Use the notebook excerpt on selecting an alert to answer these questions.
1. Where do the main properties appear when an alert is selected?
2. Which class is called to create get_alert?
3. Into what kind of object are the alert information and entities extracted?
═════ Source extract
Select alert from list

As you select an alert, the main properties will be shown below the list.

Use the filter box to narrow down your search to any substring in the AlertName.

In [33]:

alert_select = mas.SelectAlert(alerts=alert_list, action=nbdisp.display_alert)
alert_select.display()

Out[33]:

VBox(children=(Text(value='', description='Filter alerts by title:', style=DescriptionStyle(description_width=…

Or paste in an alert ID and fetch it

Skip this if you selected from the above list

In [34]:

# Allow alert to be selected
# Allow subscription to be selected
get_alert = mas.GetSingleAlert(action=nbdisp.display_alert)
get_alert.display()

Out[34]:

VBox(children=(Text(value='', description='SystemAlertId for alert :', layout=Layout(width='50%'), placeholder…

Contents

Extract properties and entities from Alert

This section extracts the alert information and entities into a SecurityAlert object allowing us to query the properties more reliably.

In particular, we use the alert to automatically provide parameters for queries and UI elements. Subsequent queries will use properties like the host name and derived properties such as the OS family (Linux or Windows) to adapt the query. Query time selectors like the one above will also default to an origin time that matches the alert selected.

The alert view below shows all of the main properties of the alert plus the extended property dictionary (if any) and JSON representations of the Entity.
══════════
═════ Given data
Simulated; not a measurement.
{"formula": "Au4Ga", "space_group": "Cmmm", "property": "relaxed structure and formation energy", "method": {"name": "r²SCAN", "program": "dft", "known_error": "On alloys and other crystals with few anions or none in our tests, it missed measured formation enthalpies by 0.05 eV per atom and volumes by 1.5% on average. Its competing phases and elements may have used any of our builds. Put on one zero, their energies agreed within 0.13 meV per atom in nine of ten, but about one magnetic run in fifty ended in another state."}, "notes": ["A learned potential took the relaxation's first steps, and DFT finished it. No distortion of lower symmetry was looked for, except any that an order of spins or orbitals brings, so the crystal may be unstable against one.", "The values with spin–orbit coupling rest on a further run, with no atom moved. All the others leave it out.", "The hull is built from a list of measured and predicted phases of these elements, in the same method. Most of those were relaxed by a learned potential and then loosely by DFT, which in a few left the potential's cell as it was.", "In our tests the cohesive energies of 22 transition metals missed by 0.4 eV per atom on average, and a compound carries its elements' errors in proportion.", "The states at the Fermi level are averaged over about 0.1 eV.", "A label such as Au1 counts that element's sites, in the structure's order.", "The formation energy is relative to fcc Au and α-Ga."], "structure": {"cell": {"a": 3.955, "b": 11.735, "c": 3.969}, "sites": [["Au", "4i", 0, 0.3475, 0], ["Au", "4j", 0, 0.1476, 0.5], ["Ga", "2a", 0, 0, 0]], "relaxed_in": "r²SCAN", "before_relaxation": {"source": "a calculated one from the Alexandria database", "space_group": "Cmmm", "cell": {"a": 4.056, "b": 11.097, "c": 4.213}, "sites": [["Au", "4i", 0, 0.3444, 0], ["Au", "4j", 0, 0.1446, 0.5], ["Ga", "2a", 0, 0, 0]]}}, "values": {"formation_energy_eV_per_atom": -0.071, "energy_above_hull_meV_per_atom": 23, "cohesive_energy_eV_per_atom": 3.38, "band_gap_eV": 0.0, "states_at_fermi_level_per_eV_per_atom": 0.32, "unenhanced_sommerfeld_coefficient_mJ_per_K2_per_mol_of_atoms": 0.76, "density_g_per_cm3": 15.46, "volume_Å3_per_atom": 18.42, "magnetic_order": "none", "formation_energy_with_spin_orbit_eV_per_atom": -0.072, "band_gap_with_spin_orbit_eV": 0.0, "states_at_fermi_level_with_spin_orbit_per_eV_per_atom": 0.32, "dimensions_of_bonding": 3, "is_polar": false, "nearest_neighbours_Å": {"Au–Ga": 2.63}, "neighbours": {"Au1": "2 Ga at 2.67 Å and 8 Au (4 at 2.80, 2 at 3.03 and 2 at 3.07 Å)", "Au2": "2 Ga at 2.63 Å and 8 Au (4 at 2.80, 2 at 3.07 and 2 at 3.11 Å)", "Ga": "8 Au (4 at 2.63 and 4 at 2.67 Å) [distorted cube]"}, "shortest_distances_of_other_pairs_Å": {"Ga–Ga": 3.95}, "lowest_mixture_of_other_formulas": [{"formula": "Au3Ga2", "space_group": "Pnma", "share_of_atoms": 0.5, "formation_energy_eV_per_atom": -0.187, "structure_is_from": "Alexandria"}, {"formula": "Au", "share_of_atoms": 0.5}], "energy_above_that_mixture_meV_per_atom": 23}, "notes_on_the_results": {"notes": ["Another structure of this formula, one built by analogy with a form of Au₄Al, in space group P2_13, lies 3 meV per atom above the crystal, which counts as a tie, and its volume is about 6% smaller.", "No lower state came from starting with parallel spins."]}, "run_times": {"relaxation_and_ground_state": ["The learned potential PET-MAD, first guess at the structure, which DFT may not use (5 atoms): 11 s on 4 vCPUs (AMD EPYC).", "r²SCAN single point, 5 runs (5 atoms): from 6 s (324 k-points, light settings) to 12 s (972 k-points) on 4 vCPUs (AMD EPYC), summing to 45 s.", "r²SCAN relaxation (5 atoms, 400 k-points, 10 steps): 28 s on 4 vCPUs (AMD EPYC).", "r²SCAN relaxation (5 atoms, 972 k-points, 6 steps): 12 s on 16 vCPUs (AMD EPYC).", "r²SCAN single point with band energies (5 atoms, 480 k-points, bands at 358 k-points): 14 s on 4 vCPUs (AMD EPYC).", "r²SCAN single point with density of states (5 atoms, 300 k-points, 2,400-point k-mesh for the density of states): 12 s on 4 vCPUs (AMD EPYC).", "r²SCAN+SOC single point with density of states (5 atoms, 300 k-points, 2,400-point k-mesh for the density of states): 24 s on 16 vCPUs (AMD EPYC).", "Together these used 17 vCPU-minutes."]}}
══════════
• Response area:
1. Below the list.
2. mas.GetSingleAlert
3. A SecurityAlert object.